▶ Activity
Could you copy every record below exactly as it is written?

┄┄┄┄┄┄┄┄┄┄┄┄┄┄┄┄┄┄┄┄

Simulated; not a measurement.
{"formula": "Sr2NpN3", "space_group": "Cmc2_1", "property": "altermagnetism and spin splitting", "method": {"name": "r²SCAN", "program": "dft", "known_error": "Its classing of a given order agreed with a second analysis for all 137 antiferromagnets in our tests, so it is as sure as the calculated order and structure."}, "notes": ["These values belong to the calculated collinear order, which may well not be the real one, and another order would have others.", "The values leave out spin–orbit coupling.", "The remaining notes are on the crystal's structure and ground state.", "A partly filled 5f shell has several states in r²SCAN, and a calculation can end in one that is up to 0.1 eV per atom above the lowest, with another gap and another ranking of the magnetic orders.", "The moments on neptunium are the spins alone, without the orbital moment, which opposes the spin and is usually as large or larger. The real moments on neptunium, and their order, may be quite different, or they may vanish.", "r²SCAN puts the filled 5f levels of neptunium too high and the empty ones too low, so the real gap may be much wider than r²SCAN's.", "With spin–orbit coupling a gap in r²SCAN is usually too narrow, so it needn't be nearer the real one than the gap without.", "r²SCAN can choose the wrong magnetic order, or give one to a crystal that really has none."], "caution": "The crystal's structure or ground state is in some doubt; see the notes after the results.", "structure": {"cell": {"a": 14.684, "b": 5.353, "c": 5.333}, "sites": [["Sr", "8b", 0.1641, 0.2517, 0], ["Np", "4a", 0, 0.2315, 0.4937], ["N", "4a", 0, 0.1882, 0.0678], ["N", "8b", 0.1388, 0.2511, 0.4989]], "relaxed_in": "r²SCAN", "starting_structure": "a calculated one from the Open Quantum Materials Database"}, "values": {"is_altermagnet": false, "largest_spin_moment_within_a_sphere_μB": 1.76, "best_other_order_less_best_altermagnet_meV_per_magnetic_atom": -21}, "ground_state": {"method": "r²SCAN", "program": "dft", "energy_above_hull_meV_per_atom": 26, "magnetic_order": "antiferromagnetic", "kind_of_order_is_decided_in_this_method": false}, "notes_on_the_results": {"notes": ["In the calculated order, spins are parallel out to 7.56 Å, and opposed in all of the Np–Np pairs at 7.81 Å and in none at 8.27 Å. The real crystal's pattern can be another.", "It isn't an altermagnet, since a translation takes one spin's atoms to the other's, which makes the two spins' bands the same at every k-point. Of the orders that were searched, the best altermagnet lies 21 meV per Np higher. That compares the best order of each sort on the structure and k-points of the search's rougher runs, and so leaves out what each gains by relaxing.", "The remaining notes are on the crystal's structure and ground state.", "The crystal lies 26 meV per atom above another structure of this formula, one built by analogy with a form of Sr₂PaN₃, in space group C2/c.", "The magnetic order is undecided, since the lowest states are too close to rank with confidence."]}}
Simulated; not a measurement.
{"formula": "OsBr5", "space_group": "P-1", "property": "band gap", "method": {"name": "HSE06, without phonons or spin–orbit coupling", "program": "dft", "known_error": "In our one test on a magnet of a 4d or 5d metal HSE06's gap was about 2 eV wider than the measured one, and in 44 magnetic insulators of 3d metals it missed by 0.7 eV on average."}, "notes": ["Whether the gap is direct is judged in the zone of the magnetic cell, which is twice as large as the crystal's primitive cell and folds its bands.", "Spin–orbit coupling, which is left out, may change this gap.", "The remaining notes are on the crystal's structure and ground state.", "The magnetic orders were compared without spin–orbit coupling, which is strong on Os, and can change which is lowest.", "r²SCAN+rVV10 can choose the wrong magnetic order, or give one to a crystal that really has none."], "caution": "The crystal's structure or ground state is in some doubt; see the notes after the results.", "values": {"band_gap_eV": 1.35, "gap_type": "direct", "least_direct_gap_eV": 1.35, "band_gap_with_spin_orbit_eV": null}, "structure": {"cell": {"a": 6.345, "b": 6.928, "c": 9.361, "alpha": 109, "beta": 90.65, "gamma": 116.96}, "sites": [["Os", "2i", 0.1038, 0.2128, 0.2154], ["Br", "2i", 0.0741, 0.8132, 0.5636], ["Br", "2i", 0.1205, 0.6117, 0.8484], ["Br", "2i", 0.2509, 0.1891, 0.9556], ["Br", "2i", 0.3158, 0.0121, 0.255], ["Br", "2i", 0.4539, 0.5852, 0.3389]], "relaxed_in": "r²SCAN+rVV10", "starting_structure": "a calculated one from the Open Quantum Materials Database"}, "ground_state": {"method": "r²SCAN+rVV10", "program": "dft", "energy_above_hull_meV_per_atom": 0, "band_gap_eV": 0.61, "band_gap_with_spin_orbit_eV": 0.5, "magnetic_order": "antiferromagnetic"}, "notes_on_the_results": {"notes": ["HSE06 with spin–orbit coupling isn't set up here for magnets. The change that the coupling makes in r²SCAN+rVV10 would leave a gap of 1.24 eV, but what it does to this partly filled shell there needn't hold in HSE06.", "The remaining notes are on the crystal's structure and ground state.", "A non-collinear magnetic order, of which none was calculated, is likely to be lower."]}, "run_times": {"this_property": ["HSE06 single point with band energies (24 atoms, 12 k-points, bands at 8 k-points, spin-polarised): 72 s on 32 vCPUs (Intel Xeon)."]}}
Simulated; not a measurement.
{"formula": "MnRuIrAl", "space_group": "F-43m", "property": "altermagnetism and spin splitting", "method": {"name": "r²SCAN", "program": "dft", "known_error": "Its classing of a given order agreed with a second analysis for all 137 antiferromagnets in our tests, so it is as sure as the calculated order and structure."}, "notes": ["In the calculated order, spins are opposed in half of the Mn–Mn pairs at 4.23 Å and in all at 5.99 Å. The real crystal's pattern can be another.", "The values leave out spin–orbit coupling.", "The remaining notes are on the crystal's structure and ground state.", "r²SCAN can give a metal moments that are too large, or that the real one lacks, and can choose the wrong order."], "structure": {"cell": {"a": 5.988}, "sites": [["Mn", "4a", 0, 0, 0], ["Ru", "4c", 0.25, 0.25, 0.25], ["Ir", "4d", 0.75, 0.75, 0.75], ["Al", "4b", 0.5, 0.5, 0.5]], "relaxed_in": "r²SCAN", "starting_structure": "a calculated one from the Alexandria database"}, "values": {"is_altermagnet": false, "largest_spin_moment_within_a_sphere_μB": 3.43}, "ground_state": {"method": "r²SCAN", "program": "dft", "energy_above_hull_meV_per_atom": 0, "magnetic_order": "antiferromagnetic"}, "notes_on_the_results": {"notes": ["It isn't an altermagnet, since a translation takes one spin's atoms to the other's, which makes the two spins' bands the same at every k-point. None of the orders that were searched is one."]}}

┄┄┄┄┄┄┄┄┄┄┄┄┄┄┄┄┄┄┄┄

▶ Worked solution
Simulated; not a measurement.
{"formula": "Sr2NpN3", "space_group": "Cmc2_1", "property": "altermagnetism and spin splitting", "method": {"name": "r²SCAN", "program": "dft", "known_error": "Its classing of a given order agreed with a second analysis for all 137 antiferromagnets in our tests, so it is as sure as the calculated order and structure."}, "notes": ["These values belong to the calculated collinear order, which may well not be the real one, and another order would have others.", "The values leave out spin–orbit coupling.", "The remaining notes are on the crystal's structure and ground state.", "A partly filled 5f shell has several states in r²SCAN, and a calculation can end in one that is up to 0.1 eV per atom above the lowest, with another gap and another ranking of the magnetic orders.", "The moments on neptunium are the spins alone, without the orbital moment, which opposes the spin and is usually as large or larger. The real moments on neptunium, and their order, may be quite different, or they may vanish.", "r²SCAN puts the filled 5f levels of neptunium too high and the empty ones too low, so the real gap may be much wider than r²SCAN's.", "With spin–orbit coupling a gap in r²SCAN is usually too narrow, so it needn't be nearer the real one than the gap without.", "r²SCAN can choose the wrong magnetic order, or give one to a crystal that really has none."], "caution": "The crystal's structure or ground state is in some doubt; see the notes after the results.", "structure": {"cell": {"a": 14.684, "b": 5.353, "c": 5.333}, "sites": [["Sr", "8b", 0.1641, 0.2517, 0], ["Np", "4a", 0, 0.2315, 0.4937], ["N", "4a", 0, 0.1882, 0.0678], ["N", "8b", 0.1388, 0.2511, 0.4989]], "relaxed_in": "r²SCAN", "starting_structure": "a calculated one from the Open Quantum Materials Database"}, "values": {"is_altermagnet": false, "largest_spin_moment_within_a_sphere_μB": 1.76, "best_other_order_less_best_altermagnet_meV_per_magnetic_atom": -21}, "ground_state": {"method": "r²SCAN", "program": "dft", "energy_above_hull_meV_per_atom": 26, "magnetic_order": "antiferromagnetic", "kind_of_order_is_decided_in_this_method": false}, "notes_on_the_results": {"notes": ["In the calculated order, spins are parallel out to 7.56 Å, and opposed in all of the Np–Np pairs at 7.81 Å and in none at 8.27 Å. The real crystal's pattern can be another.", "It isn't an altermagnet, since a translation takes one spin's atoms to the other's, which makes the two spins' bands the same at every k-point. Of the orders that were searched, the best altermagnet lies 21 meV per Np higher. That compares the best order of each sort on the structure and k-points of the search's rougher runs, and so leaves out what each gains by relaxing.", "The remaining notes are on the crystal's structure and ground state.", "The crystal lies 26 meV per atom above another structure of this formula, one built by analogy with a form of Sr₂PaN₃, in space group C2/c.", "The magnetic order is undecided, since the lowest states are too close to rank with confidence."]}}
Simulated; not a measurement.
{"formula": "OsBr5", "space_group": "P-1", "property": "band gap", "method": {"name": "HSE06, without phonons or spin–orbit coupling", "program": "dft", "known_error": "In our one test on a magnet of a 4d or 5d metal HSE06's gap was about 2 eV wider than the measured one, and in 44 magnetic insulators of 3d metals it missed by 0.7 eV on average."}, "notes": ["Whether the gap is direct is judged in the zone of the magnetic cell, which is twice as large as the crystal's primitive cell and folds its bands.", "Spin–orbit coupling, which is left out, may change this gap.", "The remaining notes are on the crystal's structure and ground state.", "The magnetic orders were compared without spin–orbit coupling, which is strong on Os, and can change which is lowest.", "r²SCAN+rVV10 can choose the wrong magnetic order, or give one to a crystal that really has none."], "caution": "The crystal's structure or ground state is in some doubt; see the notes after the results.", "values": {"band_gap_eV": 1.35, "gap_type": "direct", "least_direct_gap_eV": 1.35, "band_gap_with_spin_orbit_eV": null}, "structure": {"cell": {"a": 6.345, "b": 6.928, "c": 9.361, "alpha": 109, "beta": 90.65, "gamma": 116.96}, "sites": [["Os", "2i", 0.1038, 0.2128, 0.2154], ["Br", "2i", 0.0741, 0.8132, 0.5636], ["Br", "2i", 0.1205, 0.6117, 0.8484], ["Br", "2i", 0.2509, 0.1891, 0.9556], ["Br", "2i", 0.3158, 0.0121, 0.255], ["Br", "2i", 0.4539, 0.5852, 0.3389]], "relaxed_in": "r²SCAN+rVV10", "starting_structure": "a calculated one from the Open Quantum Materials Database"}, "ground_state": {"method": "r²SCAN+rVV10", "program": "dft", "energy_above_hull_meV_per_atom": 0, "band_gap_eV": 0.61, "band_gap_with_spin_orbit_eV": 0.5, "magnetic_order": "antiferromagnetic"}, "notes_on_the_results": {"notes": ["HSE06 with spin–orbit coupling isn't set up here for magnets. The change that the coupling makes in r²SCAN+rVV10 would leave a gap of 1.24 eV, but what it does to this partly filled shell there needn't hold in HSE06.", "The remaining notes are on the crystal's structure and ground state.", "A non-collinear magnetic order, of which none was calculated, is likely to be lower."]}, "run_times": {"this_property": ["HSE06 single point with band energies (24 atoms, 12 k-points, bands at 8 k-points, spin-polarised): 72 s on 32 vCPUs (Intel Xeon)."]}}
Simulated; not a measurement.
{"formula": "MnRuIrAl", "space_group": "F-43m", "property": "altermagnetism and spin splitting", "method": {"name": "r²SCAN", "program": "dft", "known_error": "Its classing of a given order agreed with a second analysis for all 137 antiferromagnets in our tests, so it is as sure as the calculated order and structure."}, "notes": ["In the calculated order, spins are opposed in half of the Mn–Mn pairs at 4.23 Å and in all at 5.99 Å. The real crystal's pattern can be another.", "The values leave out spin–orbit coupling.", "The remaining notes are on the crystal's structure and ground state.", "r²SCAN can give a metal moments that are too large, or that the real one lacks, and can choose the wrong order."], "structure": {"cell": {"a": 5.988}, "sites": [["Mn", "4a", 0, 0, 0], ["Ru", "4c", 0.25, 0.25, 0.25], ["Ir", "4d", 0.75, 0.75, 0.75], ["Al", "4b", 0.5, 0.5, 0.5]], "relaxed_in": "r²SCAN", "starting_structure": "a calculated one from the Alexandria database"}, "values": {"is_altermagnet": false, "largest_spin_moment_within_a_sphere_μB": 3.43}, "ground_state": {"method": "r²SCAN", "program": "dft", "energy_above_hull_meV_per_atom": 0, "magnetic_order": "antiferromagnetic"}, "notes_on_the_results": {"notes": ["It isn't an altermagnet, since a translation takes one spin's atoms to the other's, which makes the two spins' bands the same at every k-point. None of the orders that were searched is one."]}}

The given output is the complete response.